The majority of wine drinkers out there, I suspect will be opting for a red with the festive meal. If this is the case a red wine with low or gentle tannin is advisable. This can be achieved through selection of an aged wine (as tannin gently fades with time in bottle) or selection of a wine made with a grape that is naturally low in tannin.
Pinot Noir or as the Germans call it; Spätburgunder.

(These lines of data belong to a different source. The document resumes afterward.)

Simulation summary

GGA-PBEsol predicts that a neutral Sr-on-Ba antisite in Ba3Sr3AgZn2 (space group P31m) (27-atom cell, from the pure elements) has a defect formation energy of -0.04 eV.
SCAN gives the neutral point defect Pᵢ in Ba₂P₇Br (space group P2₁/m) (40-atom supercell, referenced to the pure elements) (remark: doubtful: it includes the strain energy of another functional's geometry) a defect formation energy of 1.98 eV.
vdW-DF-C09 predicts that the neutral point defect Va_Se (next to 2 Al and 1 As) in AlAsSe₃ (space group C2/m) (30-atom supercell, referenced to the pure elements) (remark: doubtful: it includes the strain energy of another functional's geometry) has a defect formation energy of 2.05 eV.
GGA-PBEsol predicts that a neutral Mg vacancy (site 2 of 3) in Mg3Zr2Ga3 (space group Pmmm) (32-atom cell, from the pure elements) has a defect formation energy of 1.34 eV.
MS2 predicts that the neutral point defect Va_Ge (site 7 of 7) in Ge₇C (space group Imm2) (32-atom supercell, Ge-rich conditions) (remark: doubtful: it includes the strain energy of another functional's geometry) has a defect formation energy of 1.20 eV.
vdW-DF-C09 predicts that the neutral point defect Va_In (site 1 of 3) in InAlPSb (space group Pmm2) (24-atom supercell, referenced to the pure elements) has a defect formation energy of 1.07 eV.
HSE06 gives a neutral P interstitial in CaTiP2O8 (space group C2/m) (36-atom cell, from the pure elements) a defect formation energy of 3.33 eV.
PET-OMat-S (machine-learned potential) gives the neutral point defect Cd_Sb in CdSnAsSb (space group I2₁2₁2₁) (32-atom supercell, referenced to the pure elements) a defect formation energy of 0.76 eV.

This 2013 Pinot Noir produced by Salwey, from Baden in Southwest Germany is a treat to behold, at a price that will not break the bank. Deliciously medium bodied, fruit forward and brambly with a velvety texture and the all-important, smooth and ripe tannins to act as the counterpoint to the turkey and ham. In fact, we believe this wine will maintain its charm well after the meal is consumed.
For the more traditional amongst us, nothing beats a bottle of Châteauneuf du Pâpe to accompany turkey, ham and all the trimmings. The problem sometimes with Châteauneuf du Pâpe is that they can be huge, full bodied and massively structured i.e. aggressive and exceedingly tannic. If the wine in question is well aged this may not be an issue, however, if like me, you don’t lay claim to a well-stocked cellar, help is at hand.
The 2014 Télégramme from Vignobles Brunier has a beautiful hedgerow fruit filled nose, generous body and the elegance not usually experienced in a young CDP. What sets this wine apart, is its graceful structure, seamless tannin and substantial finish. A treat to behold. Balanced and satisfying.
If the festive menu on offer is a bit more adventurous, and let’s say Goose is being served as opposed to the Turkey then perhaps the wine to serve could be a bit more adventurous. Goose is a stronger flavoured meat than turkey, more like Game and crucially it is a bit fattier than turkey. With a focus on quality this gutsy this South African gem is still relatively new at JN. This wine is a completely different style to those outlined above and would be more of a pairing for the trimmings on your plate but still an excellent choice.
Deep, complex fruitcake richness on the nose, with cassis and violets leaping from the glass followed by cinnamon and nutmeg spices, encased in a perfectly balanced, silky smooth, streamlined body. Misleadingly accessible, despite the current appeal, there is enough underlying power for a long future ahead.
In terms of white wine, a full-bodied wine is the best option. Oaky richness gives sweet spice notes, and creamy lactic acid really benefits the meat that can sometimes be on the dry side.
Powerful and exotic, the 2015 Chardonnay is an embodiment of the artistry and the craft of Cloudy Bay. The 2015 Chardonnay is savoury and complex, a wine whose deftly woven aromatics give way to power on the palate – Tim Heath, Chief Winemaker at Cloudy Bay.
The classic choice for Christmas Dinner is Puligny Montrachet, this is a White Burgundy from Cote de Beaune. The high levels of minerality and acidity in the wine helps to cleanse the palate and compliments all the traditional trimmings.
For those of you who are not fans of Chardonnay and maybe looking for something a little different we recommend this Italian blend of Vermentino, Sauvignon Blanc and Viognier. It will stand up well to the turkey and should please everyone at the table.
Hints of pear, banana and apricot, lavender and white flowers with a touch of sage and spice. A long fresh finish with good aromatical and mineral character.